Interestingly, the people who are most interested
in premium boxed wine are those with annual
incomes above $70,000, not your redneck,
Bowery bum types.
The
most striking part of the Nielsen survey
showed that 38 percent of all U.S. households
bought wine last year, but less than one
percent dared to stick their toes in the
boxed wine pool. According to Nielsen, this
suggests some powerful growth potential.
It’s
no wonder that every year when I turn my
attention to boxed wines, there are more
to taste. This year I went through 18 wines
from eight producers. The result was this:
Almost without exception, these wines are
fine and decent. Nothing you’d write
home about, but nothing you would ever push
away. One wine that I couldn’t get
my hands on was the Yellow+Blue Torontes,
which was one of my fave wines, box or no
box, in 2008.
One
interesting development this year was the
introduction of a New Zealand sauvignon
blanc by Black Box. New Zealand sauvignon
blancs were made for boxed wines. These
fresh, crisp, unfussy wines taste great
when they are ice box cold. Since boxed
wines don’t oxidize or turn to vinegar
for weeks, they can sit in your fridge ready
when you need a splash of sunshine. How
does it taste? There are better New Zealand
sauvignon blancs out there, but this one
does the trick.
From
Red Truck Winery of Manteca, Calif., comes
another new entry to the boxed wine market…sort
of. It is not exactly a box, but it is definitely
not a bottle. Red Truck put a blend of syrah,
petite sirah, cabernet franc, malbec and
mourvedre in a three-liter plastic keg.
They actually put the wine in a spigoted
bag and put the bag in a “Mini-Barrel,”
instead of the typical cardboard box.
While
that hip, trend-setting one percent of wine
drinkers mentioned above know what I mean
when I say “premium boxed wine,”
it behooves me to warn the other 99 percent
of wine drinkers just what that term means.
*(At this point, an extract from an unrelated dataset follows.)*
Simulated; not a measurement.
{"material": "amorphous Si₀.₈Ti₀.₂O₂ on 4H-SiC", "family": "amorphous insulators on GaN and silicon carbide", "design": {"channel": "4H-SiC", "host": "Si", "guest": "Ti", "share": 0.2, "nitrogen": 0}, "what": "one cell of amorphous Si₀.₈Ti₀.₂O₂", "formula": "Ti8O80Si32", "method": "Quenched from the melt with the learned potential PET-MAD, which also gave the vibrations, and relaxed with its cell in r²SCAN (our DFT code). The gap with vibrations is from one snapshot, so its difference from the gap at rest is noisy. A gap is at Γ. It passes over one filled level for every 20 anions, and up to as many empty ones that are spread over fewer than ten atoms. The optical permittivity is from r²SCAN in VASP.", "check_against_measurements": {"summary": "Barriers for holes were compared with 18 photoemission values from three groups, mostly of simple oxides on GaN. A change of insulator within one group's values was 0.63 eV off, against 1.03 eV for predicting no change, but among the metal oxides alone it was hardly better than predicting no change. Barriers for electrons failed the same check (1.6 eV off, no better than no change), and oxynitrides, the interface's own dipole and the other properties are unchecked.", "properties": {"barrier for holes": {"bar": "missed, with an error in a change of 0.63 eV, where 0.5 was allowed and predicting no change gives 1.03", "least_change_taken_as_resolved": "0.65 eV"}}, "failed": {"barrier for electrons": "an error in a change of 1.63 eV, against a bar of 0.50 and 1.60 for predicting no change"}}, "known_limit": "Against 12 measured cases on GaN and SiC, ten of this method's conduction edges were within about 0.8 eV, as often high as low. MgO's was about 3 eV too low, and that of an oxide of Al and Ti 1.5 eV too high. So a change in the barrier for electrons between insulators was no better than predicting none.", "caveats": ["By our own rule, a cell is partly crystallised if its cations' strongest Bragg peak is over half a perfect crystal's. Glassy ones have 0.15 to 0.4 of it, and some lie between.", "The hybrid's gaps of these glasses can miss those of real films by about 2 eV either way. Silica's is 9.9 eV against a measured 8.9 (Afanas'ev and Stesmans, 2000), and MgO's barriers on GaN are 2.3 eV for holes and 0.1 for electrons, against a measured 1.2 and 2.8 (Supardan and colleagues, 2019)."], "quench_ps": 13.8, "partly_crystallised": false, "density_g_cm3": 2.315, "optical_permittivity_zz": 2.418, "gap_ev": {"r2scan": 4.423, "hse06": 5.768, "dielectric_dependent_pbe0": 8.302, "dielectric_dependent_pbe0_with_vibrations": 8.018}, "cations": {"Si": {"anions_around": 4.031, "median_bond_angstrom": 1.626}, "Ti": {"anions_around": 4.5, "median_bond_angstrom": 1.822}}, "largest_force_left_ev_angstrom": 0.015, "structure_from_learned_potential": {"lattice_angstrom": [[12.14, 0.0, 0.0], [0.0, 12.14, 0.0], [0.0, 0.0, 12.14]], "sites_fractional": [["O", 0.1523, 0.545, 0.0176], ["O", 0.7734, 0.602, 0.3527], ["O", 0.01, 0.5368, 0.8664], ["O", 0.7647, 0.2088, 0.9038], ["Si", 0.3444, 0.4151, 0.4776], ["O", 0.3514, 0.4806, 0.9972], ["Si", 0.3101, 0.8272, 0.9425], ["O", 0.5773, 0.1806, 0.5495], ["Si", 0.3503, 0.4379, 0.8698], ["O", 0.3702, 0.7474, 0.5655], ["O", 0.2172, 0.3804, 0.4528], ["O", 0.877, 0.8342, 0.0751], ["Si", 0.6731, 0.7107, 0.7114], ["O", 0.9087, 0.3202, 0.7926], ["Si", 0.7786, 0.9152, 0.7746], ["O", 0.5746, 0.1977, 0.813], ["Si", 0.8725, 0.2823, 0.9158], ["Si", 0.9494, 0.8659, 0.9624], ["Si", 0.0791, 0.027, 0.6914], ["Si", 0.2039, 0.1485, 0.2118], ["O", 0.2813, 0.815, 0.2137], ["O", 0.9987, 0.7209, 0.5965], ["Ti", 0.6942, 0.234, 0.4768], ["Si", 0.0585, 0.6487, 0.499], ["O", 0.1829, 0.9353, 0.358], ["Si", 0.4446, 0.1833, 0.2644], ["O", 0.1691, 0.1301, 0.9435], ["O", 0.6914, 0.1867, 0.139], ["Si", 0.0889, 0.3953, 0.4887], ["O", 0.8863, 0.2181, 0.2407], ["O", 0.5039, 0.093, 0.1829], ["Si", 0.5806, 0.1379, 0.0797], ["O", 0.8, 0.4539, 0.1947], ["O", 0.6269, 0.0612, 0.9777], ["O", 0.5195, 0.2928, 0.2489], ["O", 0.0847, 0.0013, 0.5606], ["Ti", 0.9163, 0.9085, 0.2259], ["Si", 0.5048, 0.6215, 0.8381], ["O", 0.122, 0.2215, 0.1297], ["O", 0.8517, 0.3901, 0.9922], ["O", 0.3008, 0.6079, 0.1649], ["O", 0.6312, 0.3599, 0.4235], ["Ti", 0.3506, 0.0193, 0.7295], ["Si", 0.9458, 0.6293, 0.9416], ["O", 0.7106, 0.6402, 0.1479], ["O", 0.4387, 0.7195, 0.7753], ["O", 0.0579, 0.9343, 0.7838], ["O", 0.062, 0.5191, 0.5292], ["O", 0.3795, 0.3096, 0.8553], ["O", 0.9327, 0.578, 0.0671], ["O", 0.3195, 0.2102, 0.2228], ["Si", 0.1866, 0.9055, 0.224], ["O", 0.5162, 0.6493, 0.9687], ["O", 0.8149, 0.2479, 0.5676], ["O", 0.795, 0.6781, 0.6686], ["O", 0.5813, 0.7403, 0.6172], ["O", 0.4757, 0.7335, 0.1693], ["O", 0.2846, 0.8941, 0.8277], ["O", 0.9846, 0.1225, 0.7018], ["O", 0.8171, 0.02, 0.1974], ["Ti", 0.761, 0.7345, 0.0476], ["Si", 0.1218, 0.4734, 0.9085], ["O", 0.8224, 0.7746, 0.4834], ["O", 0.2224, 0.025, 0.1737], ["Ti", 0.014, 0.2842, 0.2544], ["O", 0.1214, 0.1594, 0.3208], ["Si", 0.8948, 0.4539, 0.1013], ["O", 0.0001, 0.3933, 0.1553], ["O", 0.1837, 0.6868, 0.4764], ["O", 0.4322, 0.153, 0.3943], ["O", 0.6273, 0.6118, 0.7866], ["O", 0.4331, 0.8513, 0.9886], ["O", 0.0088, 0.7477, 0.9317], ["O", 0.982, 0.6634, 0.3897], ["O", 0.445, 0.507, 0.8088], ["O", 0.6375, 0.8133, 0.0366], ["Si", 0.3586, 0.7089, 0.2306], ["Si", 0.873, 0.7675, 0.606], ["Si", 0.5433, 0.3969, 0.3287], ["Si", 0.8551, 0.705, 0.3755], ["O", 0.4966, 0.2202, 0.0127], ["O", 0.8426, 0.7908, 0.2759], ["O", 0.0613, 0.873, 0.1949], ["Si", 0.4591, 0.783, 0.6578], ["Ti", 0.9344, 0.2542, 0.6601], ["O", 0.4475, 0.9125, 0.6791], ["Si", 0.0928, 0.2238, 0.9931], ["O", 0.0272, 0.9674, 0.9886], ["Si", 0.7754, 0.141, 0.2325], ["O", 0.368, 0.6774, 0.3595], ["O", 0.1101, 0.346, 0.9446], ["O", 0.4216, 0.4321, 0.3701], ["Si", 0.4597, 0.2071, 0.8832], ["Ti", 0.084, 0.0258, 0.4144], ["O", 0.2151, 0.8893, 0.0112], ["Si", 0.673, 0.1222, 0.865], ["O", 0.3977, 0.0937, 0.85], ["O", 0.7208, 0.1499, 0.355], ["O", 0.2265, 0.4698, 0.8237], ["O", 0.3378, 0.5378, 0.5308], ["O", 0.8506, 0.9029, 0.8832], ["O", 0.9623, 0.2042, 0.9782], ["O", 0.4006, 0.3145, 0.5452], ["Si", 0.5146, 0.7618, 0.0435], ["O", 0.5984, 0.4993, 0.2653], ["O", 0.2934, 0.6936, 0.9576], ["O", 0.9592, 0.9797, 0.3589], ["Si", 0.3155, 0.6615, 0.4821], ["O", 0.8545, 0.8863, 0.6661], ["Si", 0.7193, 0.5483, 0.243], ["Si", 0.4449, 0.1875, 0.5256], ["O", 0.6817, 0.8245, 0.7817], ["O", 0.8156, 0.6645, 0.9238], ["O", 0.3796, 0.1086, 0.6079], ["Ti", 0.1535, 0.9823, 0.9015], ["O", 0.2011, 0.0649, 0.7343], ["O", 0.0508, 0.3145, 0.5874], ["O", 0.7232, 0.0369, 0.7755], ["O", 0.0173, 0.3616, 0.3805], ["Si", 0.2774, 0.5859, 0.0366]]}, "structure_after_r2scan": {"lattice_angstrom": [[12.123, 0.518, -0.103], [0.518, 12.482, -0.266], [-0.103, -0.266, 12.173]], "sites_fractional": [["O", 0.1735, 0.5126, 0.042], ["O", 0.7547, 0.6104, 0.3414], ["O", 0.0196, 0.5138, 0.896], ["O", 0.7744, 0.2092, 0.9166], ["Si", 0.3459, 0.4343, 0.4846], ["O", 0.3808, 0.4784, 0.9984], ["Si", 0.2859, 0.8052, 0.9706], ["O", 0.6067, 0.2176, 0.5653], ["Si", 0.3712, 0.4436, 0.8687], ["O", 0.3312, 0.7622, 0.5743], ["O", 0.2247, 0.3899, 0.4639], ["O", 0.854, 0.8477, 0.0577], ["Si", 0.6512, 0.7293, 0.6958], ["O", 0.9111, 0.3136, 0.8017], ["Si", 0.7857, 0.898, 0.7681], ["O", 0.5909, 0.1694, 0.823], ["Si", 0.8786, 0.2795, 0.9231], ["Si", 0.9407, 0.8342, 0.9567], ["Si", 0.0954, 0.0503, 0.6609], ["Si", 0.2148, 0.1282, 0.2192], ["O", 0.2657, 0.7871, 0.206], ["O", 0.9722, 0.7233, 0.5694], ["Ti", 0.7096, 0.2629, 0.4786], ["Si", 0.0414, 0.6539, 0.4729], ["O", 0.1716, 0.9183, 0.3302], ["Si", 0.453, 0.1926, 0.2738], ["O", 0.1703, 0.1023, 0.9428], ["O", 0.6941, 0.2064, 0.1551], ["Si", 0.0935, 0.4041, 0.4917], ["O", 0.8976, 0.2101, 0.2448], ["O", 0.5215, 0.1043, 0.192], ["Si", 0.593, 0.1483, 0.0921], ["O", 0.8003, 0.4454, 0.2059], ["O", 0.6541, 0.0651, 0.0003], ["O", 0.5004, 0.3054, 0.2442], ["O", 0.1009, 0.9909, 0.5405], ["Ti", 0.9029, 0.9061, 0.2164], ["Si", 0.4987, 0.6331, 0.8293], ["O", 0.1368, 0.204, 0.1332], ["O", 0.8548, 0.3864, 0.0022], ["O", 0.3206, 0.5846, 0.1822], ["O", 0.6282, 0.3711, 0.4132], ["Ti", 0.3589, 0.0655, 0.7119], ["Si", 0.9507, 0.6089, 0.9716], ["O", 0.6978, 0.6203, 0.1358], ["O", 0.4193, 0.7303, 0.777], ["O", 0.0717, 0.9764, 0.7604], ["O", 0.0509, 0.5291, 0.5009], ["O", 0.423, 0.3228, 0.8445], ["O", 0.9384, 0.5601, 0.0938], ["O", 0.3214, 0.1919, 0.2474], ["Si", 0.1827, 0.8937, 0.1854], ["O", 0.5165, 0.6521, 0.9609], ["O", 0.8288, 0.2974, 0.5623], ["O", 0.7643, 0.6945, 0.6297], ["O", 0.5462, 0.7644, 0.616], ["O", 0.4734, 0.7191, 0.1764], ["O", 0.243, 0.8572, 0.8559], ["O", 0.9969, 0.1468, 0.6525], ["O", 0.8122, 0.0278, 0.1976], ["Ti", 0.7566, 0.7321, 0.0744], ["Si", 0.1389, 0.4499, 0.9284], ["O", 0.8005, 0.7892, 0.4486], ["O", 0.2433, 0.0089, 0.1767], ["Ti", 0.0235, 0.2695, 0.2612], ["O", 0.1211, 0.1371, 0.3177], ["Si", 0.8976, 0.442, 0.1161], ["O", 0.0057, 0.3748, 0.1647], ["O", 0.1646, 0.6907, 0.458], ["O", 0.4664, 0.1786, 0.405], ["O", 0.6173, 0.6318, 0.7685], ["O", 0.409, 0.836, 0.0073], ["O", 0.0151, 0.7188, 0.9688], ["O", 0.9655, 0.6675, 0.3613], ["O", 0.4416, 0.5225, 0.8017], ["O", 0.6242, 0.8054, 0.0538], ["Si", 0.3591, 0.6962, 0.2384], ["Si", 0.8447, 0.775, 0.5737], ["Si", 0.5337, 0.4067, 0.3221], ["Si", 0.8348, 0.7078, 0.3462], ["O", 0.5044, 0.2207, 0.017], ["O", 0.8223, 0.7752, 0.234], ["O", 0.0445, 0.8925, 0.1741], ["Si", 0.4221, 0.7965, 0.6644], ["Ti", 0.9456, 0.2843, 0.6573], ["O", 0.4015, 0.9243, 0.6903], ["Si", 0.1077, 0.2091, 0.9973], ["O", 0.0055, 0.9408, 0.9605], ["Si", 0.7828, 0.1504, 0.2412], ["O", 0.366, 0.6852, 0.3706], ["O", 0.1365, 0.3226, 0.9507], ["O", 0.4165, 0.449, 0.3757], ["Si", 0.476, 0.2086, 0.8852], ["Ti", 0.0751, 0.0051, 0.3955], ["O", 0.1937, 0.876, 0.0439], ["Si", 0.6976, 0.1132, 0.8869], ["O", 0.3922, 0.1187, 0.8494], ["O", 0.7385, 0.1637, 0.3664], ["O", 0.2376, 0.4563, 0.8394], ["O", 0.3265, 0.5561, 0.5362], ["O", 0.8784, 0.8319, 0.8391], ["O", 0.9764, 0.2041, 0.9819], ["O", 0.417, 0.3428, 0.5536], ["Si", 0.5065, 0.7519, 0.0528], ["O", 0.5874, 0.4981, 0.2562], ["O", 0.2817, 0.6763, 0.9853], ["O", 0.9449, 0.9528, 0.3563], ["Si", 0.2972, 0.6737, 0.483], ["O", 0.8302, 0.8893, 0.6421], ["Si", 0.7066, 0.5421, 0.2368], ["Si", 0.4758, 0.2211, 0.5337], ["O", 0.6733, 0.8361, 0.7725], ["O", 0.8211, 0.6552, 0.9525], ["O", 0.4212, 0.1398, 0.6104], ["Ti", 0.1336, 0.9648, 0.8987], ["O", 0.2139, 0.0982, 0.6875], ["O", 0.0598, 0.353, 0.6052], ["O", 0.7621, 0.0211, 0.8109], ["O", 0.031, 0.3427, 0.3905], ["Si", 0.2901, 0.5664, 0.0543]]}, "run_times": ["r²SCAN and HSE06 on the channel's crystal in our DFT code (8 atoms): 8 s on 16 vCPUs (Intel Xeon).", "melt, quench and vibrations of the glass with PET-MAD, 6 runs (120 atoms): 1,881 to 2,859 s each on 4 vCPUs (AMD EPYC).", "r²SCAN relaxation of the glass in our DFT code, 6 runs (120 atoms): 203 to 392 s each on 16 vCPUs (AMD EPYC).", "levels of the glass in our DFT code, once with HSE06 and twice with dielectric-dependent PBE0, 6 runs (120 atoms): 291 to 526 s each on 16 vCPUs (AMD EPYC, Intel Xeon).", "melt and quench of the insulator on the channel with PET-MAD, 10 runs (285 atoms): 1,170 to 2,251 s each on 16 vCPUs (AMD EPYC).", "r²SCAN relaxation of the stack in our DFT code, 10 runs (381 atoms): 179 to 262 s each on 16 vCPUs (AMD EPYC, Intel Xeon)."]}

Cheap, awful, nearly undrinkable wines still
come in boxes. These are throwbacks to the
boxed wines of my youth, which rightly served
as the butt of cheap-wine jokes. Generally
speaking, these are wines that come in five-liter
formats and go for about $12. Premium boxed
wines come in 1.5 and 3-liter versions and
go for about $5 to $10 per liter.
Premium
wines are also being packaged in half-liter
and liter-sized Tetra Packs, otherwise known
as milk cartons. These are great values
and can contain decent or even great wine
(the Yellow+Green Toronetes comes in Tetra
Pack). Their drawback, unlike their bag-in-a-box
cousins, is that they spoil just like a
bottled wine once opened.
Every
year I get older, another group of innocent,
open-minded wine drinkers turn 21. Their
perceptions of boxed wines are considerably
different than mine were 24 years ago on
my 21st birthday (do the math), when no
such thing as a three-liter premium box
wine existed. All they know is that decent
wine can be found in lightweight, eco-friendly
boxes and cartons. Kids today…they
don’t know how lucky they are.
2008
Black Box Wines Sauvignon Bland, East Coast,
New Zealand

• $25/3 liters
•
One Thumb Up
•
Decent aromas of lemon, lime and grapefruit.
Lots of acidity and flavors of grapefruit,
lime zest and lemon. A pleasant quaffing
wine.
2008
Black Box Wines Chardonnay, Monterey County,
Calif.

• $25/3 liters
•
Two Thumbs Up
•
Pleasant aromas of peach, fresh apricot
and nutmeg. Vibrant flavors of green apple,
pear, lime and tangerine. Full-bodied but
still quite refreshing with a tart, citrus-like
acidity.
Non-Vintage
Red Truck, Mini-Barrel, Red Wine, California
• $30
•
Two Thumbs Up
•
Interesting grapey aromas of red cherry,
smoke and flowers. Medium-bodied, it offered
quite pleasant flavors of plum, blackberry,
anise, chocolate and tar (in a good way).